◆ **ASSIGNMENT**:
List the three kinds of armor piece that the forum post on armor quality names directly after the words "a wide range of different pieces".

Postby bigdummy » 01 Mar 2012 16:33

No if I'm reading him right I don't think that is exactly true. He goes into all that in a lot of detail. The main factor is where the armor is produced, armor from the main centers in South Germany, Milan or Brescia from the 15th Century was almost all steel of a fairly low slag content (below 1%), and this included both fancy armor and regular infantry armor, and a lot of it was tempered across the board. In fact looking at the individual examples in many cases it was the fancier parade or tournament armor which wasn't tempered (the mythological beast head-helmets and so forth). The only real difference between the infantry armor and the cavalry armor, including the fancy stuff, was thickness. The infantry armor tended to be thinner, but other than that it was of the same quality - in fact it was just as often gilded in Germany. The really super-expensive etched armor which could be up to 100 times the cost of regular armor, was not necessarily of any better quality. Williams tested a wide range of armours including landsknecht armour, and a wide range of different pieces: helmets, vambraces, pauldrons, and so forth. One of the Innsbrook pauldrons he did destructive testing on had a hardness of over 550 vph. Probably more than sufficient to stop any modern handgun!

◆ **DATA FOR REVIEW**:
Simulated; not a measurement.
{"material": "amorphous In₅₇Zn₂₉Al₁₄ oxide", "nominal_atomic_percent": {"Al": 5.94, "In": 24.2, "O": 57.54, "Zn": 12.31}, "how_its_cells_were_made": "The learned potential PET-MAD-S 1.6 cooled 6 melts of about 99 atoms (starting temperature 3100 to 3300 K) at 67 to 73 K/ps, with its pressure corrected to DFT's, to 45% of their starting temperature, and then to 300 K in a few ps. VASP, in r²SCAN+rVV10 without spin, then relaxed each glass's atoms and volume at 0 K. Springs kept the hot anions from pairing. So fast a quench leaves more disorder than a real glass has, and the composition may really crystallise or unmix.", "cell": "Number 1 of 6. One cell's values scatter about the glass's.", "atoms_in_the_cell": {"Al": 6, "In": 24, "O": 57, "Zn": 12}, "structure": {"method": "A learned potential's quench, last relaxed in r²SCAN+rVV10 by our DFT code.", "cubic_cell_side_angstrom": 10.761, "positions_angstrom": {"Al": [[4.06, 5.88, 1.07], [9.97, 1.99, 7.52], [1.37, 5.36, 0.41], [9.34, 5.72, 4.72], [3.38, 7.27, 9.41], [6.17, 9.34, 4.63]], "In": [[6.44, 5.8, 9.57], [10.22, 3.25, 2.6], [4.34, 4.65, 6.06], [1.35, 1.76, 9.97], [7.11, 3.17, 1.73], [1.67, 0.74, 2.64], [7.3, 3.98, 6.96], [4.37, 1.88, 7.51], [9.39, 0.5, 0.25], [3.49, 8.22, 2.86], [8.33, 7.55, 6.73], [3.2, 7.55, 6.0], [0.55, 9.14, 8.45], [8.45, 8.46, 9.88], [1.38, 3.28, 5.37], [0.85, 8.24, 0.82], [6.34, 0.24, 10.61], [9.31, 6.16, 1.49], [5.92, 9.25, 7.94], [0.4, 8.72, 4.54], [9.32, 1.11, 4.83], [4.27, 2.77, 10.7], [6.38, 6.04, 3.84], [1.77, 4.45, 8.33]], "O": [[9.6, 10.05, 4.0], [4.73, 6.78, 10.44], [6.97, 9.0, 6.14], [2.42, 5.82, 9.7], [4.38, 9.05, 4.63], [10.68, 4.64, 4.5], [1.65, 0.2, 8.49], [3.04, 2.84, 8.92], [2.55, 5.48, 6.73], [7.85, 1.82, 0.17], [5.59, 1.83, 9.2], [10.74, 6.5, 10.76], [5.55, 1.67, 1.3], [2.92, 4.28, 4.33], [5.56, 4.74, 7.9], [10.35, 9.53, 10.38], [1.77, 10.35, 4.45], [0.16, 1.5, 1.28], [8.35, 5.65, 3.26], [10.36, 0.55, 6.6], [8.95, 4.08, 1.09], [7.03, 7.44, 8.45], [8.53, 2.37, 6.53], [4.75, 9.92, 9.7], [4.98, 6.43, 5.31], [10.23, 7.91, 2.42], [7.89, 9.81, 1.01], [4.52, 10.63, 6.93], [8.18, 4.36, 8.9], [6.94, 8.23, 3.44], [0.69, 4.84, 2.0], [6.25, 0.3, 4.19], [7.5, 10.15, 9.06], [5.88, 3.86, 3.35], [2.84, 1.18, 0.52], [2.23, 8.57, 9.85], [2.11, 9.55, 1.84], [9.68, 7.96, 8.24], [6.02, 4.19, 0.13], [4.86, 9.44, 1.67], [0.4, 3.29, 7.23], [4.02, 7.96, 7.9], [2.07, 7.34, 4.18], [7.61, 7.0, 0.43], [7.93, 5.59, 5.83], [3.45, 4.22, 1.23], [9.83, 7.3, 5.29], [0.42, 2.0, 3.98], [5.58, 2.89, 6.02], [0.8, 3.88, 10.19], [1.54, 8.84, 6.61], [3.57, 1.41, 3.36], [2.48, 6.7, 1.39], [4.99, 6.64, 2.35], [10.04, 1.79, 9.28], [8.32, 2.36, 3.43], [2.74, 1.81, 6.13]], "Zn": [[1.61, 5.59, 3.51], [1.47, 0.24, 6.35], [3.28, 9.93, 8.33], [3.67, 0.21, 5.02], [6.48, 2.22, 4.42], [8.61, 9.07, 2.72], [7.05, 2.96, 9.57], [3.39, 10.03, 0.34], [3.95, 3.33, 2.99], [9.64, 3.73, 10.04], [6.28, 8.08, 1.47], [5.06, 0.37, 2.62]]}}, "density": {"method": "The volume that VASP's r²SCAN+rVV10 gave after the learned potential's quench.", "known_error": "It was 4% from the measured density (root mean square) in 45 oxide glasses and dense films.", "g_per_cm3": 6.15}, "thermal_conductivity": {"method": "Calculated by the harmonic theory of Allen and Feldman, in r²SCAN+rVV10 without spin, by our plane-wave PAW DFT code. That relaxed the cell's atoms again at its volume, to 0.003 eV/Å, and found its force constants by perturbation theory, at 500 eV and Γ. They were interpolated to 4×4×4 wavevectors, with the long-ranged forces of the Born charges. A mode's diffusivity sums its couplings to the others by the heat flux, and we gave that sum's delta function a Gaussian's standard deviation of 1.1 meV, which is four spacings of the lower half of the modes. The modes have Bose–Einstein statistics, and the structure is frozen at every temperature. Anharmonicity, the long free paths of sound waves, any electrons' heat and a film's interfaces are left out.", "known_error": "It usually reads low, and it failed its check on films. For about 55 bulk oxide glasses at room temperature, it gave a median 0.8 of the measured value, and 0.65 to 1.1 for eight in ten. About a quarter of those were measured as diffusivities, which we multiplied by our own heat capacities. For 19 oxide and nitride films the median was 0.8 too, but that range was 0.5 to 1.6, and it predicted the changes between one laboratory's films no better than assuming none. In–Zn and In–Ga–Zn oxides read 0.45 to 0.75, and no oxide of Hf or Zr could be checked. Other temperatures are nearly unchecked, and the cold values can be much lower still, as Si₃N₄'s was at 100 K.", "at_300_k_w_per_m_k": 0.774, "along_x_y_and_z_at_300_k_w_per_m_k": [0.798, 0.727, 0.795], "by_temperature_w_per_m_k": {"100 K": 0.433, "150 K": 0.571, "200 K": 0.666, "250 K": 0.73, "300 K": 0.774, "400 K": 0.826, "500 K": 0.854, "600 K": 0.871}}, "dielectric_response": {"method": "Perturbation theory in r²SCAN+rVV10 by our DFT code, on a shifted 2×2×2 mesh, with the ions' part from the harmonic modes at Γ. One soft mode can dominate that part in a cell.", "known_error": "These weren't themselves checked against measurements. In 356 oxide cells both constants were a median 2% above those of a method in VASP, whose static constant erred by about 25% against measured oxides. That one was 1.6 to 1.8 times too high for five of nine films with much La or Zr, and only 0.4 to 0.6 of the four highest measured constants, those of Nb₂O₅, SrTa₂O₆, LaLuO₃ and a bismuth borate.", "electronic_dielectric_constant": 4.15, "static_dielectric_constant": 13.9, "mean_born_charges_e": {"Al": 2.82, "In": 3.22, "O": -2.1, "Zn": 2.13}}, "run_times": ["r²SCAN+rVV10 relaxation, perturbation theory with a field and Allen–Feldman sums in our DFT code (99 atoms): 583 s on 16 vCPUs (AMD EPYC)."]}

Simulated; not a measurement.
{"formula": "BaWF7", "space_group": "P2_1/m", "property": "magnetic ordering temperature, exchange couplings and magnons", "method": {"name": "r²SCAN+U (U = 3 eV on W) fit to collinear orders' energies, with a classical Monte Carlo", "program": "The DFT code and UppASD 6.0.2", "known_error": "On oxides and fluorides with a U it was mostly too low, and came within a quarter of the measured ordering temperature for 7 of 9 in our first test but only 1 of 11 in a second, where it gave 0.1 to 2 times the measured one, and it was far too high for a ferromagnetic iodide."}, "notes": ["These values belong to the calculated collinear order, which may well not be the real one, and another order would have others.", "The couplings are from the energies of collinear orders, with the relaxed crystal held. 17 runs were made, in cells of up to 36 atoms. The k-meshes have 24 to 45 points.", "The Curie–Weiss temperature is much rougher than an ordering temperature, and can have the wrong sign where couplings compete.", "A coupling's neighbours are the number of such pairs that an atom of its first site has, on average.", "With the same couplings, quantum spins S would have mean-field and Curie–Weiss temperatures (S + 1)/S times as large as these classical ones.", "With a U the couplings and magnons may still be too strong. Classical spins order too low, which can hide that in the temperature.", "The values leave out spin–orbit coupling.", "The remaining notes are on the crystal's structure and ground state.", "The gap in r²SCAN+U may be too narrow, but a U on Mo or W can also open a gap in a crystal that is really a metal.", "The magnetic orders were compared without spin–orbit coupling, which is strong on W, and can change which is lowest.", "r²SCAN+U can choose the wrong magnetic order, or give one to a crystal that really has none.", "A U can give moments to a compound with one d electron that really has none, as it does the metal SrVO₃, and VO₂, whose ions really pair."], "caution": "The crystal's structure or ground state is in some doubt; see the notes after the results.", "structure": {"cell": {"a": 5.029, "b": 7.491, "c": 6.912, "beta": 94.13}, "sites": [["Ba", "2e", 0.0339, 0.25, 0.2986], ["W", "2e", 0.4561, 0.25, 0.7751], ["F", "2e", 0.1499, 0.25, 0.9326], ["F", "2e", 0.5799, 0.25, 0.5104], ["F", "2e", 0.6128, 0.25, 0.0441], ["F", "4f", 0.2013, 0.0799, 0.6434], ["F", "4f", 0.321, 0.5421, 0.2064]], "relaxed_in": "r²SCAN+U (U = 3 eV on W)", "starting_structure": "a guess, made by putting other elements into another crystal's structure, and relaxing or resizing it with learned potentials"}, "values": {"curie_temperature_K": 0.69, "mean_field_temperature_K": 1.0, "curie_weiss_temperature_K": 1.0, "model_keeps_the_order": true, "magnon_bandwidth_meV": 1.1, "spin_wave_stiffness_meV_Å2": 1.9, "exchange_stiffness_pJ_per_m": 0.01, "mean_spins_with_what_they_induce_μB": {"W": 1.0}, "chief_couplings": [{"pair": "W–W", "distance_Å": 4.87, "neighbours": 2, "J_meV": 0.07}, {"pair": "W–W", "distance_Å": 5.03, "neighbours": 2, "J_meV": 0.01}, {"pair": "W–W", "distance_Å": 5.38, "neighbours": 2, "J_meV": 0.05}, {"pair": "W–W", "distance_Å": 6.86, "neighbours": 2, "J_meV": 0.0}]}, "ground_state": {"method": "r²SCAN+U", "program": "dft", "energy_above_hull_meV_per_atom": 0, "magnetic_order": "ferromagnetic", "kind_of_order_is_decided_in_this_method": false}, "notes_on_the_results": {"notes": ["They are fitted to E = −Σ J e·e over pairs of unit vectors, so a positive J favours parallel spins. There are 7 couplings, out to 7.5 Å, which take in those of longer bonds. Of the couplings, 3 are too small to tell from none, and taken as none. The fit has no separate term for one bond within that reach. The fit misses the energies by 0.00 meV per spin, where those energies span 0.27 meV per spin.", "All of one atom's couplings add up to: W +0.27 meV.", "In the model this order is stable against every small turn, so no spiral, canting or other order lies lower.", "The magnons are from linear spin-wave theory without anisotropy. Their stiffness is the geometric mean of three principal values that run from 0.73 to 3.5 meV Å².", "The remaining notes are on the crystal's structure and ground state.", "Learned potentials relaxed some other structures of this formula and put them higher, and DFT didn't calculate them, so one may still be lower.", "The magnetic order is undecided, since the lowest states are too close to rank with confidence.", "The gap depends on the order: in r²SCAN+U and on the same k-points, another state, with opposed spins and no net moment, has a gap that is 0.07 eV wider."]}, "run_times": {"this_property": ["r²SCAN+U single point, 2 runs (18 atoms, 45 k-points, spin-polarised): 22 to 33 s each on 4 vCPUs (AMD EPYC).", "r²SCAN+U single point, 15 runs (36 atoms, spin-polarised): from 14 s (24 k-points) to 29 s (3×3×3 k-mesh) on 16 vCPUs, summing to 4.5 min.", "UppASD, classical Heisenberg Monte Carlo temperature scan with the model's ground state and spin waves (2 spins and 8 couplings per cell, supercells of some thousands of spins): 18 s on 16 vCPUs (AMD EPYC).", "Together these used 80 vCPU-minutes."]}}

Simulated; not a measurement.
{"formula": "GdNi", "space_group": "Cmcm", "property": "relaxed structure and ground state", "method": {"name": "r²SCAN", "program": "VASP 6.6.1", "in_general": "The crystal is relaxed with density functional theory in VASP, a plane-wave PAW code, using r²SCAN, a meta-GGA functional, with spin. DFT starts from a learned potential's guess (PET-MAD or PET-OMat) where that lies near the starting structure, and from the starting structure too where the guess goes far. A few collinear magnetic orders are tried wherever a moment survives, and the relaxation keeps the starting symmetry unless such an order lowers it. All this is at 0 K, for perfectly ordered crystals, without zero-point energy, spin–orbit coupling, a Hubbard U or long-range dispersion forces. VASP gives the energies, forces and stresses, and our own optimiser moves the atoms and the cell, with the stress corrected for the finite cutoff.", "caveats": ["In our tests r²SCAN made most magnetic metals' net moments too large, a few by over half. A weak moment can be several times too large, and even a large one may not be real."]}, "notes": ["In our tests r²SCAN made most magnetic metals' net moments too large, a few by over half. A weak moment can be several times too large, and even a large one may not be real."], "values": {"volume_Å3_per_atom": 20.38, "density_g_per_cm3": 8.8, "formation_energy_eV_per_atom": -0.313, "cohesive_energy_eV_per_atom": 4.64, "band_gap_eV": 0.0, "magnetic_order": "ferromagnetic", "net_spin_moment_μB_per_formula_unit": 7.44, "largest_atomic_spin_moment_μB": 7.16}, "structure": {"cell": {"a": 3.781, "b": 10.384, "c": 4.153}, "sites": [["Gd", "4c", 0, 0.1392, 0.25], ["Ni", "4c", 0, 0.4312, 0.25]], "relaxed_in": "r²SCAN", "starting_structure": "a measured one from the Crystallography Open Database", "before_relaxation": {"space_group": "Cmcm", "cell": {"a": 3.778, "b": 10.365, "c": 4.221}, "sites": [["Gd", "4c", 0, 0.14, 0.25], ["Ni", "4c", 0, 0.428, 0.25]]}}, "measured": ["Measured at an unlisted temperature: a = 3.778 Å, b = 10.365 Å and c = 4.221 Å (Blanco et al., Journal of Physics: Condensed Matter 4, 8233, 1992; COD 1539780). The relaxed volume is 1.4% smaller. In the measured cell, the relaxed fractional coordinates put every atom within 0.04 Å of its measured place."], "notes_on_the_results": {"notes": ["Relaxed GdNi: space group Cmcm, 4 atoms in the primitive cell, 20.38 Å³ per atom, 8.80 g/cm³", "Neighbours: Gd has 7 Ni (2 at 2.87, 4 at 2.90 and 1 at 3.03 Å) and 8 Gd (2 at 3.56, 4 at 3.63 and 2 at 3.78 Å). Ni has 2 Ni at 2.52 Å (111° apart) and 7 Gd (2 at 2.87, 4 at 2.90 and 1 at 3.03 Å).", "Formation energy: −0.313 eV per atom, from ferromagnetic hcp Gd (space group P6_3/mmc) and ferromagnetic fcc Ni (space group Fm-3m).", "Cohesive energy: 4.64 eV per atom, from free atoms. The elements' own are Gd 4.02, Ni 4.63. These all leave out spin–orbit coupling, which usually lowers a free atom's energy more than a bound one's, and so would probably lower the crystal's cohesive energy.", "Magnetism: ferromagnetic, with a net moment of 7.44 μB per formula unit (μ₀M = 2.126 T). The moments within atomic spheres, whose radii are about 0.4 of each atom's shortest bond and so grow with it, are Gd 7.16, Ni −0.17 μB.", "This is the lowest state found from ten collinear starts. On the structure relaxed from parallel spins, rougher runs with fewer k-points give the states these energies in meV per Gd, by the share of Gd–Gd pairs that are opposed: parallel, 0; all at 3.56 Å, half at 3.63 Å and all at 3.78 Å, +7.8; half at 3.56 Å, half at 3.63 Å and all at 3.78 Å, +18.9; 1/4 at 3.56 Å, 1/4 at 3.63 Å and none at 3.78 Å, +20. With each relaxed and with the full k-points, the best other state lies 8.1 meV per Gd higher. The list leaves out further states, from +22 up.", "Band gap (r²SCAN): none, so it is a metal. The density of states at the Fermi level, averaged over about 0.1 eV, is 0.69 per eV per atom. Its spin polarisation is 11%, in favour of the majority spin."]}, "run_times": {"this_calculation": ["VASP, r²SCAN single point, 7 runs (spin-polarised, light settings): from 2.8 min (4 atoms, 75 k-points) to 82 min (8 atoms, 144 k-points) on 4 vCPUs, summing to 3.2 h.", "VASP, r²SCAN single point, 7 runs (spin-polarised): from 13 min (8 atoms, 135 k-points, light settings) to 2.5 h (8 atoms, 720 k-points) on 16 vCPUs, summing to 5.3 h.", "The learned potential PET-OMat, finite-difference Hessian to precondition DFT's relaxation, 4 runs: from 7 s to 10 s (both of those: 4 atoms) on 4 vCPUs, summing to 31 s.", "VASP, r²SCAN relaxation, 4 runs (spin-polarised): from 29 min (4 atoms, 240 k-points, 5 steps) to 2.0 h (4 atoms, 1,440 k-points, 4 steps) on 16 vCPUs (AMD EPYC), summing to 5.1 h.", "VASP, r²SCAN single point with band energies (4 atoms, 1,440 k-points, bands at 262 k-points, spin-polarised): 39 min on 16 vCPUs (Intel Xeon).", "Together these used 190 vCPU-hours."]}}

◆ **SOLVED EXERCISE**:
Helmets, vambraces, pauldrons